Thoughts on Excessive Force

I enjoyed watching a low-budget action movie from 1993 called Excessive Force, where Thomas Ian Griffith (best known as the villain from The Karate Kid Part III) plays a Chicago cop out to take down a local crime boss that keeps evading convictions, Gotti-style. I am such a sucker for gritty old B action movies, wailing electric guitar soundtracks, and guys in trench coats doing martial arts in warehouses and back alleys at night, so I dug this a lot.

Griffith had a lot of charisma and a streetwise vibe to him, and he wrote the film, which was pretty solid. He also had great chemistry with some heavyweight actors like Lance Henriksen and James Earl Jones, having such a natural ease with them that is difficult to come by.

For a low-budget movie, this film had a great cast, including Burt Young as the ruthless crime boss DeMarco and Tony Todd as a fellow cop. The weak link in the cast was Charlotte Lewis (The Golden Child, Embrace of the Vampire), who is just cast as a love interest and has an underwritten role that isn’t as dynamic as the male roles were. She just seemed pretty blah and boring, both as a fault of the poor writing and her flat acting.

Lance Henriksen was one of the best things about this film. He just has this crazy intensity that makes him feel so chilling, and he’s got this great gravelly voice that he can use to intimidating effect. He just brings this higher level to any film he’s in, and he’s been in a lot of low-budget films that are lucky to have his presence in it. I’ve been into him since I was a teen watching Millennium, and he’s one of the most unique and interesting actors I’ve ever seen in films.

I tend to really like movies set in Chicago, and this film really utilized the city to its strengths, with scenes shot at courthouses and government buildings for day scenes, and a lot of night scenes at bars or under trains or in side streets.

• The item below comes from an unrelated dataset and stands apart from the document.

Calculated properties

Q: What does r2SCAN with semicore states give for an O atom (bonded to 2 In and 1 Ga at 1.81 to 2.19 Å) in InGaZnO4 quenched into the amorphous state at 3 K ps⁻¹ (defect-free, melt-quenched sample 2) (remark: such values missed their lab check; a learned potential made the glass)?
A: The ¹⁷O C_Q is 4.35 MHz.

Task: estimate the HSE06 hybrid DFT result for the V_O–P_Si pair in quartz (silica) (P3221) (net spin moment: 1 μB for charge +2, 0 μB for charge +1, metastable defect configuration for charge +1) (remark: such barriers missed their lab check, and real ones can be far lower).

The film also focuses a lot on corruption between cops and the mob, linking how dirty cops profit from and excuse mob activity, and there likely is a lot of truth to that. I really liked how the film would explore different sides of that, like dirty cops who excuse what they do as family traditions in the force, to shady cops who don’t want to betray their fellow officers even while in league with the mob, and clean cops who don’t know who to trust anymore. It definitely had some depth that I wasn’t expecting, so I appreciated that.

I had heard of this movie ages ago from its trailer, narrated by the legendary Don LaFontaine, and showing pretty much all the best parts of the movie. This really made me want to check it out, and I’m happy I did.